WHAT THE TASK REQUIRES:
Which lines in the records below include the word "facet"? Report each of them in full.

Stored items:
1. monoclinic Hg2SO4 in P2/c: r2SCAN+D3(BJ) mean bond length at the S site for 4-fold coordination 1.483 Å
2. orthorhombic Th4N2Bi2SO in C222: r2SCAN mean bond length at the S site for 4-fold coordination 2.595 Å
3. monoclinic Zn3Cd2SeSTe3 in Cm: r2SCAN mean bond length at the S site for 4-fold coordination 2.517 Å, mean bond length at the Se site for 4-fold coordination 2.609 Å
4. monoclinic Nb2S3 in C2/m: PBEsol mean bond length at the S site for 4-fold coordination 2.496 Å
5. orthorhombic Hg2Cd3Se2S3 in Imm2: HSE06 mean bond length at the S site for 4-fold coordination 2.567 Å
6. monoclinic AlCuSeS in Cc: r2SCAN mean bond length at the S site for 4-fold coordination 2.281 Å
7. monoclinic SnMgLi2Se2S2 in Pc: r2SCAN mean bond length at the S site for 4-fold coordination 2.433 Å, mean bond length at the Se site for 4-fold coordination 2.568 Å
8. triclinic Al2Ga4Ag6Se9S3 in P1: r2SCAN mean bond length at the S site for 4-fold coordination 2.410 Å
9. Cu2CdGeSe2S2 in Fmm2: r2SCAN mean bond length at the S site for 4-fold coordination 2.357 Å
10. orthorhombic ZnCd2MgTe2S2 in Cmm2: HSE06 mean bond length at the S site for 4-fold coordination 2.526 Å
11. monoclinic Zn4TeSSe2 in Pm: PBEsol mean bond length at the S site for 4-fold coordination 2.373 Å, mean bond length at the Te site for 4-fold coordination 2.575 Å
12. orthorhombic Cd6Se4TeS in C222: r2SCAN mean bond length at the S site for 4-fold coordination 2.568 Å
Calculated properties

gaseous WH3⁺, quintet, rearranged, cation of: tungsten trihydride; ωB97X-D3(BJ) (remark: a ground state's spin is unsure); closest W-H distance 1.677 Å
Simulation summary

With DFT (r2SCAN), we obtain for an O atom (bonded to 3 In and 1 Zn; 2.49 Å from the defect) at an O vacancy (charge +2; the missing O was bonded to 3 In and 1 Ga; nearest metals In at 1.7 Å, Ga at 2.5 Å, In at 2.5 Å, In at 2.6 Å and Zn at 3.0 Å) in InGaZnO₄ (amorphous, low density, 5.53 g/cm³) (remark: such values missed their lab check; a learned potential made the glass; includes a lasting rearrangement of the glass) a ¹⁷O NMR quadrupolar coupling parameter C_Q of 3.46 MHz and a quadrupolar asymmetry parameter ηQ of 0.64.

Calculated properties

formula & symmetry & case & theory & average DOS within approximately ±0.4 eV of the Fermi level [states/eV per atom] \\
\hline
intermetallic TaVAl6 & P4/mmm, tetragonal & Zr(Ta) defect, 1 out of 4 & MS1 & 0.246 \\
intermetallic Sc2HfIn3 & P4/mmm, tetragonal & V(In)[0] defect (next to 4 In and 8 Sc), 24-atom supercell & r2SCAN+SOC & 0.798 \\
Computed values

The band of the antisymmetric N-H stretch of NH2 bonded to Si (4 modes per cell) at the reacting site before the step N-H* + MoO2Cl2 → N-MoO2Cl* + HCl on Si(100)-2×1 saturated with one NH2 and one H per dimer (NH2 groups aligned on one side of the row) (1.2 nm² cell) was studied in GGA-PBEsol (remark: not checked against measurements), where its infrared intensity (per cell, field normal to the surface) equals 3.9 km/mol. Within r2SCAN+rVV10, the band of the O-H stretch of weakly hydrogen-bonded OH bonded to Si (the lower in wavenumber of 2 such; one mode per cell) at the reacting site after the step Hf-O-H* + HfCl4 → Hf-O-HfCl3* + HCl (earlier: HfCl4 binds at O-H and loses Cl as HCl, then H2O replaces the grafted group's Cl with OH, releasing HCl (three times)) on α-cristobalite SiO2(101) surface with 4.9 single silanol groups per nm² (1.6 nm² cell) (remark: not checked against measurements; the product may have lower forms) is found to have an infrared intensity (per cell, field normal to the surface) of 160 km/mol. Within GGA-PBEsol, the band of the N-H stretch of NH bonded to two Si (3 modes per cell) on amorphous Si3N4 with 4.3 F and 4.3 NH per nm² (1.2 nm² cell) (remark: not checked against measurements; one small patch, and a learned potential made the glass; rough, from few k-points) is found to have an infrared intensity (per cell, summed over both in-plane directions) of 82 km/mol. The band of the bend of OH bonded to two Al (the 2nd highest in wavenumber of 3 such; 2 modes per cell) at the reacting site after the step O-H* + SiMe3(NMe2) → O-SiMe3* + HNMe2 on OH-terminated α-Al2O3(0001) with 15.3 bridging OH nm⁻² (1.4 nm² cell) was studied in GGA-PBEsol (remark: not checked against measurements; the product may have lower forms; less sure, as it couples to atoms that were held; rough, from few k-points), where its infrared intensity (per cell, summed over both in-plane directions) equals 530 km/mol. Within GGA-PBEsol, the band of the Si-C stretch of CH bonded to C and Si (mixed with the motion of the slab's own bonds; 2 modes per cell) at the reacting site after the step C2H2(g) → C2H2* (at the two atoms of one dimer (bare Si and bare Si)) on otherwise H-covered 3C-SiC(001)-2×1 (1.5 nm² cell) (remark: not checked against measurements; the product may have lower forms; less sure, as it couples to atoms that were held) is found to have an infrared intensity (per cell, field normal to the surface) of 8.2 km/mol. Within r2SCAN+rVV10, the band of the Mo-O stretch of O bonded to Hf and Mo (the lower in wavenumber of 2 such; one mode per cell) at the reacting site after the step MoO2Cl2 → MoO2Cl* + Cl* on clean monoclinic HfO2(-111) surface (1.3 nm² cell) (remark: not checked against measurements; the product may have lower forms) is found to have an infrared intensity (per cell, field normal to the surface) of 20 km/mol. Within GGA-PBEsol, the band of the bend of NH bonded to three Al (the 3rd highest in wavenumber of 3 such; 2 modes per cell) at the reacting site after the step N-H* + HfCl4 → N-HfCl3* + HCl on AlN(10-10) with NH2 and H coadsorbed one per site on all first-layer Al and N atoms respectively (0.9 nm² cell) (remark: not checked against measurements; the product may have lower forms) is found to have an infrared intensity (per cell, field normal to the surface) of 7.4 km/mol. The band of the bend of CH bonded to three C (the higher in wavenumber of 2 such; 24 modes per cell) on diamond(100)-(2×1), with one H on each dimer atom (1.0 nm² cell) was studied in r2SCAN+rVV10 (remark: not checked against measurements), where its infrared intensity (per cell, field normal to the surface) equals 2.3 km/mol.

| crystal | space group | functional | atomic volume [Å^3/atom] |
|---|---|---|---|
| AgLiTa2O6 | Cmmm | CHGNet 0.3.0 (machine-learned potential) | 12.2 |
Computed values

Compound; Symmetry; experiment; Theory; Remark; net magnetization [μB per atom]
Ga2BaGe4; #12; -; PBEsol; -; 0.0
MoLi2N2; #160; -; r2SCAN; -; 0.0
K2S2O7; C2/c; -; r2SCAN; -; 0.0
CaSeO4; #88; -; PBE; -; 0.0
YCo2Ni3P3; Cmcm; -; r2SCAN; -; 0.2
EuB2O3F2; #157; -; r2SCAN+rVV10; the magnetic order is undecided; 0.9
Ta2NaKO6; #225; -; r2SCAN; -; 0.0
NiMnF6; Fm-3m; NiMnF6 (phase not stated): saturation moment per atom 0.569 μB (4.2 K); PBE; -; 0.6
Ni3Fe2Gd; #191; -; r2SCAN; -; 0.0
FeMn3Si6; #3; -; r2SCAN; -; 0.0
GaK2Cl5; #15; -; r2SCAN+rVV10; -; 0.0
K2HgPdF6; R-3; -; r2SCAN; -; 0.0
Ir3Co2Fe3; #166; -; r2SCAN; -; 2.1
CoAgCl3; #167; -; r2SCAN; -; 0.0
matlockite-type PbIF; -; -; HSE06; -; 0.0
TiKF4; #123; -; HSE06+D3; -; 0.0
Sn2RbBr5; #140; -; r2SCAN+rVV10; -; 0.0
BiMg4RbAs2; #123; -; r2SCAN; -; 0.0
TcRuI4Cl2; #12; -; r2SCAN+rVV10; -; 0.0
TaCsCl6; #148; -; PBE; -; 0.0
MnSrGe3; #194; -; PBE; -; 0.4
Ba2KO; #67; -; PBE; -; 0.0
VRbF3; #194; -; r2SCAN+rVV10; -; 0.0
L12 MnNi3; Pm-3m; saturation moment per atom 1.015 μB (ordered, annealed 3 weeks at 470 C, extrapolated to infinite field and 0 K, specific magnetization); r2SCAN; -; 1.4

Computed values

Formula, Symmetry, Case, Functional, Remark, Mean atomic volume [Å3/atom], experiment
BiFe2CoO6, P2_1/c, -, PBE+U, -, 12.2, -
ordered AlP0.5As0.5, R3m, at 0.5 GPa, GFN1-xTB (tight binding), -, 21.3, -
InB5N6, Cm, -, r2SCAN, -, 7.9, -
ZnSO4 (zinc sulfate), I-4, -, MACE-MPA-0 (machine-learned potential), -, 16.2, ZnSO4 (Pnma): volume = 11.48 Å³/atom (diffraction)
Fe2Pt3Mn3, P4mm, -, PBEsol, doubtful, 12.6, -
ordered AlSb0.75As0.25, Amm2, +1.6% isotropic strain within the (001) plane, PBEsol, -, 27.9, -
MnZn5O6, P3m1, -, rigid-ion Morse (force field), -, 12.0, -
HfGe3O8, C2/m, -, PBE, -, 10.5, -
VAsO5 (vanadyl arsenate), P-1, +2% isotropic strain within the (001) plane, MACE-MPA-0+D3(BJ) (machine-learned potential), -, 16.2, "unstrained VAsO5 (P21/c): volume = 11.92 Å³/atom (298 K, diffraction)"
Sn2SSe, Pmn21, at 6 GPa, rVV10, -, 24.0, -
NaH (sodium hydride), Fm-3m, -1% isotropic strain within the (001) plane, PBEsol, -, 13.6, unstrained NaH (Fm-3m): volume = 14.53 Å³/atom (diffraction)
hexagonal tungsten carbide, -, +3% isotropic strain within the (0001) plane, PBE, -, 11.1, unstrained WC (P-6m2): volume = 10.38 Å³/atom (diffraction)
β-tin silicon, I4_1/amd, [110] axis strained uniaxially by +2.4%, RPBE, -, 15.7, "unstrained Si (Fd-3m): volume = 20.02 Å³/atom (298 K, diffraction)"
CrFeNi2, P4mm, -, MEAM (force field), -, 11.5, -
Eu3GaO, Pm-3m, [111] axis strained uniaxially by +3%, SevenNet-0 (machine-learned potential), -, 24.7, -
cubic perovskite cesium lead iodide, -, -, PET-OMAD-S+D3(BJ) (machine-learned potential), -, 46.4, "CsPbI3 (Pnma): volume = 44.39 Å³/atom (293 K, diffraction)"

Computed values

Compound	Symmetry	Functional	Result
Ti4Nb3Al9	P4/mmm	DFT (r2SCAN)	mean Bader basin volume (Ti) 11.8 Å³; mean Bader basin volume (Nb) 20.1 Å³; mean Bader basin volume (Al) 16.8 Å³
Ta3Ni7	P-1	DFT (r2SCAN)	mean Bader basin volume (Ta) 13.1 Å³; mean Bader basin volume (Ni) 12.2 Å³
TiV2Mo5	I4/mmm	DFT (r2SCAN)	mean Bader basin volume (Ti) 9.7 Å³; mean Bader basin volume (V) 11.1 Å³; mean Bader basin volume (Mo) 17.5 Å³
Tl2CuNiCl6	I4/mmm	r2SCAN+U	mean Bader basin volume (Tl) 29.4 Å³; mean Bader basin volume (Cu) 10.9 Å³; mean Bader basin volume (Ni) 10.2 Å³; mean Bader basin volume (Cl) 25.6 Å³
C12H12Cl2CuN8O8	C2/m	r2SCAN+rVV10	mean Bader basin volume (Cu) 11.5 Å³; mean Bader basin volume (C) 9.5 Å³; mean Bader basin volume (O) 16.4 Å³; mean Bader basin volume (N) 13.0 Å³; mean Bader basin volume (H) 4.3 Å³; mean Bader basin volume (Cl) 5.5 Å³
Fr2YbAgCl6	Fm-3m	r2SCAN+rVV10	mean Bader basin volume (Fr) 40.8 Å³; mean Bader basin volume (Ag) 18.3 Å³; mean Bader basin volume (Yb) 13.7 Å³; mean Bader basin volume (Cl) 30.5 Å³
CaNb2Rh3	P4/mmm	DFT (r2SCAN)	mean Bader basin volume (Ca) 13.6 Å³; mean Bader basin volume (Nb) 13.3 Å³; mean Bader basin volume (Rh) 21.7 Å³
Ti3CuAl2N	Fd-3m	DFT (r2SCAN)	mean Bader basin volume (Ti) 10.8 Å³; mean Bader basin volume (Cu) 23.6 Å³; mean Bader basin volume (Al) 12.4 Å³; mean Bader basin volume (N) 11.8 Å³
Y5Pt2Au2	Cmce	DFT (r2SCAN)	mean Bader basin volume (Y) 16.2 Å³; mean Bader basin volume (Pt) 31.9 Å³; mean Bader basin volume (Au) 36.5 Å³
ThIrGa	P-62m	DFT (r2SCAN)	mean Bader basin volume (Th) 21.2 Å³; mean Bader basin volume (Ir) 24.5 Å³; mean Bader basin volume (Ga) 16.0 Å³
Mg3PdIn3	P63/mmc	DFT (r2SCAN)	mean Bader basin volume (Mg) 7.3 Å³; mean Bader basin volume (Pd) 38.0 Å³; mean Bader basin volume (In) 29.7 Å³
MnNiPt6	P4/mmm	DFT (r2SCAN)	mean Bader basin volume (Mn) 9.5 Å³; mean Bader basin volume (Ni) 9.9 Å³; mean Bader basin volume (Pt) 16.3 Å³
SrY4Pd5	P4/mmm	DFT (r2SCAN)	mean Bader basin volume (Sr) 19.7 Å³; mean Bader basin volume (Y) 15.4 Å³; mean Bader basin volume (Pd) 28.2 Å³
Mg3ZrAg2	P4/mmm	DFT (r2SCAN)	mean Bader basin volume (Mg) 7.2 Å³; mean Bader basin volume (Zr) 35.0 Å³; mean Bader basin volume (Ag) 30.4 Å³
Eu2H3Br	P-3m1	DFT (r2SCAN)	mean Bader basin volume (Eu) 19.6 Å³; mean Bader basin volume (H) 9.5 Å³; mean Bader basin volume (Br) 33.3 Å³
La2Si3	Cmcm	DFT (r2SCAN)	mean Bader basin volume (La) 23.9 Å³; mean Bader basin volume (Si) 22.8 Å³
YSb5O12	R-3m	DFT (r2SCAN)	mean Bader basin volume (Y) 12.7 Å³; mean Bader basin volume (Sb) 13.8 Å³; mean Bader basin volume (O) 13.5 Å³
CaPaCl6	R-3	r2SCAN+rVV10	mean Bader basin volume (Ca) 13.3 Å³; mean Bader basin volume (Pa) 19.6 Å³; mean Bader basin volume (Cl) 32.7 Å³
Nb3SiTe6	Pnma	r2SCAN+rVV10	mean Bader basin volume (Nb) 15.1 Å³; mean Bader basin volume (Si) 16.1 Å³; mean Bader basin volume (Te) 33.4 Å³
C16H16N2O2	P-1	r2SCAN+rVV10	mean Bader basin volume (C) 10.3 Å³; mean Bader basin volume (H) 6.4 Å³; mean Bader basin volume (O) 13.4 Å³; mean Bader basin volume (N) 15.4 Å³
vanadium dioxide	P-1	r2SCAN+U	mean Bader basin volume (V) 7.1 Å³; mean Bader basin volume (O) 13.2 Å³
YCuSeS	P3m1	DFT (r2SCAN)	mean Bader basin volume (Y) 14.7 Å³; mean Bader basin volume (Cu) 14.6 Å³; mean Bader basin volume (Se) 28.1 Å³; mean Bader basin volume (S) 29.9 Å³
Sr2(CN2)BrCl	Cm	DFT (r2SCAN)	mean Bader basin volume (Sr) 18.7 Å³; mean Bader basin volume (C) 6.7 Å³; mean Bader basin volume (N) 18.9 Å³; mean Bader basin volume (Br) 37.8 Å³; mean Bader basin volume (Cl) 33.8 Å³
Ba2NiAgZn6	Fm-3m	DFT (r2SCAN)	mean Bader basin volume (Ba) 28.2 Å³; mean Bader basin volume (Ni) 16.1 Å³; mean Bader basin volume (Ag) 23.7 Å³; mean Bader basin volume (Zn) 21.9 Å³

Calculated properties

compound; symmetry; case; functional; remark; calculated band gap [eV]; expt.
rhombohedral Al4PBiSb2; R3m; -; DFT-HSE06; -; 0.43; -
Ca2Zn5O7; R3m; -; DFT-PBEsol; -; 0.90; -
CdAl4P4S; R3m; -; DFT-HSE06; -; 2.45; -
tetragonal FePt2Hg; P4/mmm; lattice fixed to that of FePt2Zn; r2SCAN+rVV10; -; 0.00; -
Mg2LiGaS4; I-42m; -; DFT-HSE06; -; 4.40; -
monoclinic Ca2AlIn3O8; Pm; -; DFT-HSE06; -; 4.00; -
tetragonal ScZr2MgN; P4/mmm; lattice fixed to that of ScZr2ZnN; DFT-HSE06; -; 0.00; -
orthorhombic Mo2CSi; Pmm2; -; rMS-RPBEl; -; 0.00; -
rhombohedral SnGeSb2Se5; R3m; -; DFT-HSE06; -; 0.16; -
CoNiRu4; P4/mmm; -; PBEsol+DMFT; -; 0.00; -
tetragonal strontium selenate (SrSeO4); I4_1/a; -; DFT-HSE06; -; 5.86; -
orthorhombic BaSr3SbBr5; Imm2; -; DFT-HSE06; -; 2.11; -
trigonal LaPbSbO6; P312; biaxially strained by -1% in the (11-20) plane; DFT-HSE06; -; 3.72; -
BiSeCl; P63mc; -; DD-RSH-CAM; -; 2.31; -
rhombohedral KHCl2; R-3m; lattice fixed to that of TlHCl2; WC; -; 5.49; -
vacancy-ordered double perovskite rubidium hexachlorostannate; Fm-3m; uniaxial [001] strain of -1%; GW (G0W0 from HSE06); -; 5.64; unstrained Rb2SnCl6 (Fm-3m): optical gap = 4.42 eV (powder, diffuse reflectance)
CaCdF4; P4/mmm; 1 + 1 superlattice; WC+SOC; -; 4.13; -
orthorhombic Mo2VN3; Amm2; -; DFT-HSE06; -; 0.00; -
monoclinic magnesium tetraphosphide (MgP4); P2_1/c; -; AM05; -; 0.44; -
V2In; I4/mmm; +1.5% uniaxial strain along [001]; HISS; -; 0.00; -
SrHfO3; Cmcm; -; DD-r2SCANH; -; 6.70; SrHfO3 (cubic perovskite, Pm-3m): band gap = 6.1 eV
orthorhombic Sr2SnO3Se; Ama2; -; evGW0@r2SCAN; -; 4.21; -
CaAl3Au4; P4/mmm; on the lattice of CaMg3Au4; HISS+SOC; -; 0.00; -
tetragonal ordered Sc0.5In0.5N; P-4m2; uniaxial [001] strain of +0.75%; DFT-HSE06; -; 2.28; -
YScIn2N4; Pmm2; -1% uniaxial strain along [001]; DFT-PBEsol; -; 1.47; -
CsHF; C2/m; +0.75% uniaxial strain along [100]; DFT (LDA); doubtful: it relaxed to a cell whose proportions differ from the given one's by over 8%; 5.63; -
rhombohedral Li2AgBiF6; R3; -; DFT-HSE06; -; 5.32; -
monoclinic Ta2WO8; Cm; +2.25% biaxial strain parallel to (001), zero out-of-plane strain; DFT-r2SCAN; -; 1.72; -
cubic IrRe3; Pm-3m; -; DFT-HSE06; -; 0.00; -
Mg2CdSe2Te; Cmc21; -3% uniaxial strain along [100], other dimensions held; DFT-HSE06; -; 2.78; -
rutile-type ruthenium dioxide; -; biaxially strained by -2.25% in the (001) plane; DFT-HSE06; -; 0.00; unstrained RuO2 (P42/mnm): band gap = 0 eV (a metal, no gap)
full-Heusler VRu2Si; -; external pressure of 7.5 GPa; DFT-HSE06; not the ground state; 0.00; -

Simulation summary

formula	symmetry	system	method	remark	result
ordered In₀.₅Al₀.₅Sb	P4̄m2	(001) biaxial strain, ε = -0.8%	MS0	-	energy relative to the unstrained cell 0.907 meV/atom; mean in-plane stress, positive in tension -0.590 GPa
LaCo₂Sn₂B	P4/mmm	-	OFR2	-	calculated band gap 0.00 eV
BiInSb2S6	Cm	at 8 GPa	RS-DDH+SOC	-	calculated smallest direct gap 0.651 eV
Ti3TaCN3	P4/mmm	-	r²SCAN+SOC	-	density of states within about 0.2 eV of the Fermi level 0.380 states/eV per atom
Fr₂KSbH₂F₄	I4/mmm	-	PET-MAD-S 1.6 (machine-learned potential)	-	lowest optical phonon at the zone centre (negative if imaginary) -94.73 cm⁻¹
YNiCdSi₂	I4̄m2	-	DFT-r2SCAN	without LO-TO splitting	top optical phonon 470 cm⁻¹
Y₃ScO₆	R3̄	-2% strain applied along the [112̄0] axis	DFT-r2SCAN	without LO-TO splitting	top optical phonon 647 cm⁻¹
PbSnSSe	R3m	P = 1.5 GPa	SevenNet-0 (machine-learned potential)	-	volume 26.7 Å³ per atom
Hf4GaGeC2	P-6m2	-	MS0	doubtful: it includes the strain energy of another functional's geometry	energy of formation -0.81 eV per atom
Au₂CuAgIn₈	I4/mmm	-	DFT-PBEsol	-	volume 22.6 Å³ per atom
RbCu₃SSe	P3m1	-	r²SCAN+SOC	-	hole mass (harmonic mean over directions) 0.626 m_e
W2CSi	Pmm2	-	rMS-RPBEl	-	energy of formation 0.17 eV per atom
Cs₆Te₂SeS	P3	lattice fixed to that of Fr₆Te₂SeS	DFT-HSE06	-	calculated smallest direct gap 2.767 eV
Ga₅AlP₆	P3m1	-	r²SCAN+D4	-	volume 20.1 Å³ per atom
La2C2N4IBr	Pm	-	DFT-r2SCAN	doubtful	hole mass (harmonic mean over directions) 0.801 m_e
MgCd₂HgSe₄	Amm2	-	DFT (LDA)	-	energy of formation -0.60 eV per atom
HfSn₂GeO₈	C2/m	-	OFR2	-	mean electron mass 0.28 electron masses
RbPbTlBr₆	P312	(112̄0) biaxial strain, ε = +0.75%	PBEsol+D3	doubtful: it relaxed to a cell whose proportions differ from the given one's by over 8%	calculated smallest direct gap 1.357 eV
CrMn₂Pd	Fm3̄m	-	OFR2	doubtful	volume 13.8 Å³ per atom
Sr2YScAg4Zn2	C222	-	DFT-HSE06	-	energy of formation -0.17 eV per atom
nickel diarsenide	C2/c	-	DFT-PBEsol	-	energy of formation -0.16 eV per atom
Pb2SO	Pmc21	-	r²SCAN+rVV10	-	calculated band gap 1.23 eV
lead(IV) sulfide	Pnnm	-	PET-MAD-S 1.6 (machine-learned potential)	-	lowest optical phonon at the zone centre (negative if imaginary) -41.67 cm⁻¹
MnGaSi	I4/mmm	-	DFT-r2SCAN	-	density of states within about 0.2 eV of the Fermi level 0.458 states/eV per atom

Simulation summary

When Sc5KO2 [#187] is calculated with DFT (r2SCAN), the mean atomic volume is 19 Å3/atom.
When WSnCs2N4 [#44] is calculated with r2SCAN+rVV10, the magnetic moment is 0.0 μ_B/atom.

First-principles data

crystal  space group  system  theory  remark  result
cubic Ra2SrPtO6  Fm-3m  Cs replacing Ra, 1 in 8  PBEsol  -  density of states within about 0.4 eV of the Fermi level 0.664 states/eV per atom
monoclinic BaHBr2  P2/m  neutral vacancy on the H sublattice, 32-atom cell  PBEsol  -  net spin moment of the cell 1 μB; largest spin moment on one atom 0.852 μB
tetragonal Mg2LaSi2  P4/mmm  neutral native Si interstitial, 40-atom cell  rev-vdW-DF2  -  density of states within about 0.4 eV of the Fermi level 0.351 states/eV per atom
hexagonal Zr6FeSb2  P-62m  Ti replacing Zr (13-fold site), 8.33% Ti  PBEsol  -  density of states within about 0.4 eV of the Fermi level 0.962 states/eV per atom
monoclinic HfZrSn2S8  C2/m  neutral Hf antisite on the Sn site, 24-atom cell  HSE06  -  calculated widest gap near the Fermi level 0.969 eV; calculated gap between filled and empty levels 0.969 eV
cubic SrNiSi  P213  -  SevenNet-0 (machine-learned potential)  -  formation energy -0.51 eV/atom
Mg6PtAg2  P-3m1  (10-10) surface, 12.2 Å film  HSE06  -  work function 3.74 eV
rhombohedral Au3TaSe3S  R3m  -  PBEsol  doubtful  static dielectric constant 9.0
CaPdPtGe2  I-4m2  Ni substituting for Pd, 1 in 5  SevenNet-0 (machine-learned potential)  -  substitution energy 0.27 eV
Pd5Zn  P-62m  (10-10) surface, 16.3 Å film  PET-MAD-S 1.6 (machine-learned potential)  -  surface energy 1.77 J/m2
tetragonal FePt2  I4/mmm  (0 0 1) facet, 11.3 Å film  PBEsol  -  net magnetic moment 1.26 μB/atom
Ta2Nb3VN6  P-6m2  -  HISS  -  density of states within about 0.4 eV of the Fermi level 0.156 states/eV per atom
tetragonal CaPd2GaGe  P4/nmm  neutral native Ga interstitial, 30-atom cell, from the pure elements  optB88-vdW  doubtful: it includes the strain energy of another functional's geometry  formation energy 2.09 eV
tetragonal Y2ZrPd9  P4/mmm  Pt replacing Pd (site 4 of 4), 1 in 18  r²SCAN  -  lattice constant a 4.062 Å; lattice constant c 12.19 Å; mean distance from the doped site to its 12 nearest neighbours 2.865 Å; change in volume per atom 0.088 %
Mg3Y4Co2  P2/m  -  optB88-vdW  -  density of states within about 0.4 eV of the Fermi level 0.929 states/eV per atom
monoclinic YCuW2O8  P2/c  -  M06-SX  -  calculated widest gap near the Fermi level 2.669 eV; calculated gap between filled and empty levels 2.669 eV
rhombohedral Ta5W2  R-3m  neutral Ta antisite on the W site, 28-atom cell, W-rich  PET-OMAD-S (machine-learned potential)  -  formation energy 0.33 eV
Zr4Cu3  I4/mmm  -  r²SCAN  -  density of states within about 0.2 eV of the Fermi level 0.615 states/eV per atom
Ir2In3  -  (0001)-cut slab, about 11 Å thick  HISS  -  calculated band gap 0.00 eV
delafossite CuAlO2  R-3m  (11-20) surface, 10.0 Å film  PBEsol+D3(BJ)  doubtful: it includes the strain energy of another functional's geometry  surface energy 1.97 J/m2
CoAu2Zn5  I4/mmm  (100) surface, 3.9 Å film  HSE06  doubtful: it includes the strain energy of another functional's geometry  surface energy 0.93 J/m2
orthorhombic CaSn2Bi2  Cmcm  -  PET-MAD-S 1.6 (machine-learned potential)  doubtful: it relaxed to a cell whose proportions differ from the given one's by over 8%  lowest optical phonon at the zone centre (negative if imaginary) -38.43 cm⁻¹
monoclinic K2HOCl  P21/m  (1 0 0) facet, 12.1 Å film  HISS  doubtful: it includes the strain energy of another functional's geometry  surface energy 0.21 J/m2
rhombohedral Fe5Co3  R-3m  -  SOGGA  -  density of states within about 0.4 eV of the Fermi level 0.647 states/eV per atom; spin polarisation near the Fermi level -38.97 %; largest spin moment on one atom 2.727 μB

OUTPUT BELOW:
tetragonal FePt2  I4/mmm  (0 0 1) facet, 11.3 Å film  PBEsol  -  net magnetic moment 1.26 μB/atom
monoclinic K2HOCl  P21/m  (1 0 0) facet, 12.1 Å film  HISS  doubtful: it includes the strain energy of another functional's geometry  surface energy 0.21 J/m2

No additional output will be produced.